- **TASK STATEMENT**: According to the text about peaches, squirrels and B&B guests in Los Angeles, which city did the first guests since the return come from?

- **PAGE TEXT**:
****************************************
Food-wise, I’m waiting for peaches. That’s when I know I’m in Los Angeles. More than lemons and oranges, which have an all-year-round prolific, whoreish quality – if they’re not blossoming they’re bearing fruit, it’s a constant publicity machine – peaches can only mean early summer here. And they get riper and more aromatic and squishier as the weeks go by, the skin seemingly more paper-thin, the round globe of flesh beneath more sunset-orange, more dripping, before it goes over, starts to rot.
We have a nectarine tree which is coming into blossom and that counts as my stone fruit barometer of how things will be. The blossoms are pink and furtive still, with only a few little dazzlers. There is no point waiting for the fruit, which will be eaten by squirrels. Every year I have been thwarted by them and so I don’t bother now – they know the perfect moment at which the fruit needs to be eaten better than I do and besides they’re more likely to be up and ready. They demolished my sunflowers, full of nascent seeds. They eat all the bird food.
And we have B&B to do. We’re ‘doing’ B&B though sometimes it feels as if we are being done to, depending on the caliber of guest. Some make it easy. Our first guests since our return were from Amsterdam and behaved as if these were their last days on earth. They breakfasted early and then played tennis, swam in the pool and generally ran themselves ragged in a pleasant and contained way. They loved the place and we loved them for loving it all.
Then came a mother and daughter team – New Yorkers originally from Egypt – who alternated between days spent dragging around theme parks and long hours holed up in their room lobbing shrill and indecipherable insults at each other. They also filled our fridge with foodstuffs of no particular seasonal bias: Ranch dressing, a bumper box of strawberries, little dwarf tomatoes, chocolate milk, an enormous chocolate Bundt cake, boxed up. “Fresh,” the mother announced, “I need fresh.” As if this explained it. It may have explained their blocked toilet, which I had to investigate with a forced smile and a plunger.
It was the Bundt cake that bothered me. They were passing up my homemade lemon shortbread, which languished to staleness. Five ingredients (lemon zest, butter, sugar, flour, almonds) versus – actually I lost count. They had me at sorbitan monostearate. I’m not against junk food in its place (a burger at midnight, fries, sweet fries for dipping into an omelette, a tranche of milk chocolate and a hot mug of tea), but if I’m being offered something home-made, I devour it. And I say thank you a lot. And where’s the fricking Ranch anyway? What is Ranch dressing? I need to know this before I leave.
Some strangers become stranger still, the longer you make their acquaintance; in this case, we were all mutually baffled by one another but tried for the sake of sanity to get along. They were nice people and kind in this instance: Joe did his back in and they gave us Tiger Balm and it helped. But it always happens in the first moment of meeting, the mould is set and there’s no turning back; the apartment becomes a set of enclosures, returning to rooms only when the keys are returned.
****************************************
- **DATASET EXTRACT**:
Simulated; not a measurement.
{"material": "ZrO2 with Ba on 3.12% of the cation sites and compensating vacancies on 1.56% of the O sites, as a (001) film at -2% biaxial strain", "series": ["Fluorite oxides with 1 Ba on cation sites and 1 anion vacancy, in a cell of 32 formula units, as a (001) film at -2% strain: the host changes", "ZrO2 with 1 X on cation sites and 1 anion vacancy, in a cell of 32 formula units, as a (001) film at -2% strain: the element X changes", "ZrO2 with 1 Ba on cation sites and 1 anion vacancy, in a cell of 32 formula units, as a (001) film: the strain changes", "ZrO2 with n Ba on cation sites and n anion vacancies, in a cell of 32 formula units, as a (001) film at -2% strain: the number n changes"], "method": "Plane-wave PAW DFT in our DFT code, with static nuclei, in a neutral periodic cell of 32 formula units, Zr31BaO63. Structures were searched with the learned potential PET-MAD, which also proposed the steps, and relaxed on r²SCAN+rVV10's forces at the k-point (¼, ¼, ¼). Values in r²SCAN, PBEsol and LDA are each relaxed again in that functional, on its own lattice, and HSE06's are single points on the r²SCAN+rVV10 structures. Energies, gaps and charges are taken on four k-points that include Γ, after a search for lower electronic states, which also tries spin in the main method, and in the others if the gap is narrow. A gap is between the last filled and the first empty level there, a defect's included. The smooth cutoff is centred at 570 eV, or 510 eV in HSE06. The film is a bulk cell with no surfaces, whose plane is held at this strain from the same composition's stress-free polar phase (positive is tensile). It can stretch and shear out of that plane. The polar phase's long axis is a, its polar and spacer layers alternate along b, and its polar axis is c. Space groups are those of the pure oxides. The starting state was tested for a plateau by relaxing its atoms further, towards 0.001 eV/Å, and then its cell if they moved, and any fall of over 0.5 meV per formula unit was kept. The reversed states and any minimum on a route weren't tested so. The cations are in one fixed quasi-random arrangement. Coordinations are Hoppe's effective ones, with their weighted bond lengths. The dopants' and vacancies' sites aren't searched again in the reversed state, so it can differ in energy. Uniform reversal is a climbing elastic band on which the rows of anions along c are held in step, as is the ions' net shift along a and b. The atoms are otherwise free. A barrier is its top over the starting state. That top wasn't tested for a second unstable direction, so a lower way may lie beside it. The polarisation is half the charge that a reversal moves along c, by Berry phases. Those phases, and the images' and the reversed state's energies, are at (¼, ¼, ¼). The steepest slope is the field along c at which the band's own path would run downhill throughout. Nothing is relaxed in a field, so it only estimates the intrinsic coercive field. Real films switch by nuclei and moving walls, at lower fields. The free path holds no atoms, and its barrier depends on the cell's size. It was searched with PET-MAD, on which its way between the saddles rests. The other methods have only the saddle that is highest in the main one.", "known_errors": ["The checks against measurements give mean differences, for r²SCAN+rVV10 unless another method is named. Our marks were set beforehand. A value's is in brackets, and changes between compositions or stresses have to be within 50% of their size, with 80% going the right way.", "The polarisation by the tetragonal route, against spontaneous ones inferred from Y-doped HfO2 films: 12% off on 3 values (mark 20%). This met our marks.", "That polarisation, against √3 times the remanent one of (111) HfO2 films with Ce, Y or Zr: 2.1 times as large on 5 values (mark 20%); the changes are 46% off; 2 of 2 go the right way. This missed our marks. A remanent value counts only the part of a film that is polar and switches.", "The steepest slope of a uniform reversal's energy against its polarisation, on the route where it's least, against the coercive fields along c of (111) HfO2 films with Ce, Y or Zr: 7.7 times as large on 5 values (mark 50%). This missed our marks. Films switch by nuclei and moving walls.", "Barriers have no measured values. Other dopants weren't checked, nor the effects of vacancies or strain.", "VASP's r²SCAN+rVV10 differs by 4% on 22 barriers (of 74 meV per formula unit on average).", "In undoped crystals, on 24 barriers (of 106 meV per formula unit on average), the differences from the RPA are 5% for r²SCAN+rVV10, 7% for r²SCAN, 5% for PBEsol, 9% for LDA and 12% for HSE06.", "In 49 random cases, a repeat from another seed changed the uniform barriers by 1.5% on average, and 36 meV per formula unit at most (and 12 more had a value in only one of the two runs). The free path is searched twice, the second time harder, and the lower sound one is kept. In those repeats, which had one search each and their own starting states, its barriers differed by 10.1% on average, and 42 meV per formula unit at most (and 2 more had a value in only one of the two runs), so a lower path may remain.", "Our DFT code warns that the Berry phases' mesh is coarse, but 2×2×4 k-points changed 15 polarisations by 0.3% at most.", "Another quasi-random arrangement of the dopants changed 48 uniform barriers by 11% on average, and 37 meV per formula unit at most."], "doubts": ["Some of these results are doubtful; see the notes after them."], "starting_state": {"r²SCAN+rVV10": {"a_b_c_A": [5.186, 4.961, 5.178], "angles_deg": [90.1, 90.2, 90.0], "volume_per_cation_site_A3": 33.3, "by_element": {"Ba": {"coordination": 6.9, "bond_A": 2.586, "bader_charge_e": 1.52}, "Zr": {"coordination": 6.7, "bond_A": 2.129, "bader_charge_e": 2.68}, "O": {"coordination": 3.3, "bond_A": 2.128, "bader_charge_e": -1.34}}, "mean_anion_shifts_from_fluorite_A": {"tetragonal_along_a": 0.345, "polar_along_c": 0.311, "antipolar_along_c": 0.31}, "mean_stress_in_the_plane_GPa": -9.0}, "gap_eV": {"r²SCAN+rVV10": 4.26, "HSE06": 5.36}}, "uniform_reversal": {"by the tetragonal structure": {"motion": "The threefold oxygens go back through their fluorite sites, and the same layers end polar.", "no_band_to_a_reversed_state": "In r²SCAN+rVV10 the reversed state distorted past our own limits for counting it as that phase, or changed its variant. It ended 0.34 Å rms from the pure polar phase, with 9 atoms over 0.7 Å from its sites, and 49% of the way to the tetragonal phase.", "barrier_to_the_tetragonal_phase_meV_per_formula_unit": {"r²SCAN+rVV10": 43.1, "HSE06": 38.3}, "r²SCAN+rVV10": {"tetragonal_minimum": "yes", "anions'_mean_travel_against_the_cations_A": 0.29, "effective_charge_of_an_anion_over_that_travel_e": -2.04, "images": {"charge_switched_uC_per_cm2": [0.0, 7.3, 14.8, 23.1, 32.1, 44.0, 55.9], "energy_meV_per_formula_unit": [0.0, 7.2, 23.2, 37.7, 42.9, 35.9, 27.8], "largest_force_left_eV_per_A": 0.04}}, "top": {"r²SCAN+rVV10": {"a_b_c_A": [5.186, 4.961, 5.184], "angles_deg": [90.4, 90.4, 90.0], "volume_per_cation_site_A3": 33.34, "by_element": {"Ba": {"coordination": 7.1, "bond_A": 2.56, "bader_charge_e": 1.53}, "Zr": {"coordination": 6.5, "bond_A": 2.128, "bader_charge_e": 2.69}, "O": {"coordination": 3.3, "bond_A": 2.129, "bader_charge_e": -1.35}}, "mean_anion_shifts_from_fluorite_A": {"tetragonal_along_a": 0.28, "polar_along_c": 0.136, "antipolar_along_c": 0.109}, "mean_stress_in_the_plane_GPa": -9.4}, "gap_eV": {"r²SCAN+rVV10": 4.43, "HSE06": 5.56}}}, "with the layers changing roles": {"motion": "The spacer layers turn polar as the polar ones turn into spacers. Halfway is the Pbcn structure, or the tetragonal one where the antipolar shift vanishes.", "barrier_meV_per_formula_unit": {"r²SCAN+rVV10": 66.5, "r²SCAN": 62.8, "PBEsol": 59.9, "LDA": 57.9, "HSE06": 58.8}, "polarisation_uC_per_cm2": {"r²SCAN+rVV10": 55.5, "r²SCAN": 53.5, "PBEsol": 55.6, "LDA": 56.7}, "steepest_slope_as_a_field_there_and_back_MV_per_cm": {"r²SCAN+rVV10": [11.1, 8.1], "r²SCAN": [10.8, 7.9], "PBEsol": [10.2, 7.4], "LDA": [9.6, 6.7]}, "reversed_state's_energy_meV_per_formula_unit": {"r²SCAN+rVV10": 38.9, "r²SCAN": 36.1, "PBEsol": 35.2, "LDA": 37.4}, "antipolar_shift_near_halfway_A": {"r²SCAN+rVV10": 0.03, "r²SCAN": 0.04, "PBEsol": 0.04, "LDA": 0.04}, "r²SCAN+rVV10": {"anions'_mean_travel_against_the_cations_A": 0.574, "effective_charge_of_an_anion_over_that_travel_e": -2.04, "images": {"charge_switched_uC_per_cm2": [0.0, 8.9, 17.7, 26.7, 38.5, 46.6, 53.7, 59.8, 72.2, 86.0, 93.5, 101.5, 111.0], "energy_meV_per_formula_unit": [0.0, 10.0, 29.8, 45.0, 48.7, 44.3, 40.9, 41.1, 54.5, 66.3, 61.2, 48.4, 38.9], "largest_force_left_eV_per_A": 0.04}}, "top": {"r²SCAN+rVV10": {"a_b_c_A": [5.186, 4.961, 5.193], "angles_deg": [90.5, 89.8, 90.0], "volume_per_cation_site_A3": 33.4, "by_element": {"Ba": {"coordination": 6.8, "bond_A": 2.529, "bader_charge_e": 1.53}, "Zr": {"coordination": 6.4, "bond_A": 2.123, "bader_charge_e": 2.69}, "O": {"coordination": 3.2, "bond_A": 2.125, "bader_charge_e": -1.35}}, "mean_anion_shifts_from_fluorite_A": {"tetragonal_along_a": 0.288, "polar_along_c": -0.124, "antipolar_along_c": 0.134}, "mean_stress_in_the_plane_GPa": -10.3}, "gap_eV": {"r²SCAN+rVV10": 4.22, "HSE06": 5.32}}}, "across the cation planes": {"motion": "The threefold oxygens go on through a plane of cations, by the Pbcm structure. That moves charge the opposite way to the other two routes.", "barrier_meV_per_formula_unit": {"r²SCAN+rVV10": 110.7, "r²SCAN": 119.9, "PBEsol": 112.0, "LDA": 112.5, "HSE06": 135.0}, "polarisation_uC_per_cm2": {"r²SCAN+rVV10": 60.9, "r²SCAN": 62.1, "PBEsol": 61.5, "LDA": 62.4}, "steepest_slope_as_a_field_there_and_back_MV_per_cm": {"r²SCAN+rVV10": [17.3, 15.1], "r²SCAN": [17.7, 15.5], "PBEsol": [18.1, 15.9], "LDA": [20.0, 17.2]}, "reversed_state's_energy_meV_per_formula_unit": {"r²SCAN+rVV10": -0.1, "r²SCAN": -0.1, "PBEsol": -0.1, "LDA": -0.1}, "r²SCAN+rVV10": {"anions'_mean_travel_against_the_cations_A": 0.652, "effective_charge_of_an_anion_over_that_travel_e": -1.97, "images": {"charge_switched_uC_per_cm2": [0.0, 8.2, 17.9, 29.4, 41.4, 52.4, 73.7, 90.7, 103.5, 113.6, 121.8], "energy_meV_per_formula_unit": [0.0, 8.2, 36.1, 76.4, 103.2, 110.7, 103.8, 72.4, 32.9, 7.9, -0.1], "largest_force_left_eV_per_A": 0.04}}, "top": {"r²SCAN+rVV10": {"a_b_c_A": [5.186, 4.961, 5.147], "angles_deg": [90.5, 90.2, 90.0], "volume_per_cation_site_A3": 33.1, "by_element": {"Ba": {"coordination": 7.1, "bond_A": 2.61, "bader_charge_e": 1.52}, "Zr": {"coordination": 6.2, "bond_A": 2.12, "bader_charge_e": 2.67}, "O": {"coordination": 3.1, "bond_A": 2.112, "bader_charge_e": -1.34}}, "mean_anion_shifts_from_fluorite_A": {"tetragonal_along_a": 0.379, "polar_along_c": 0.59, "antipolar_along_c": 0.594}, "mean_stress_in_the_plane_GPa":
****************************************
- **TASK RESPONSE**: Amsterdam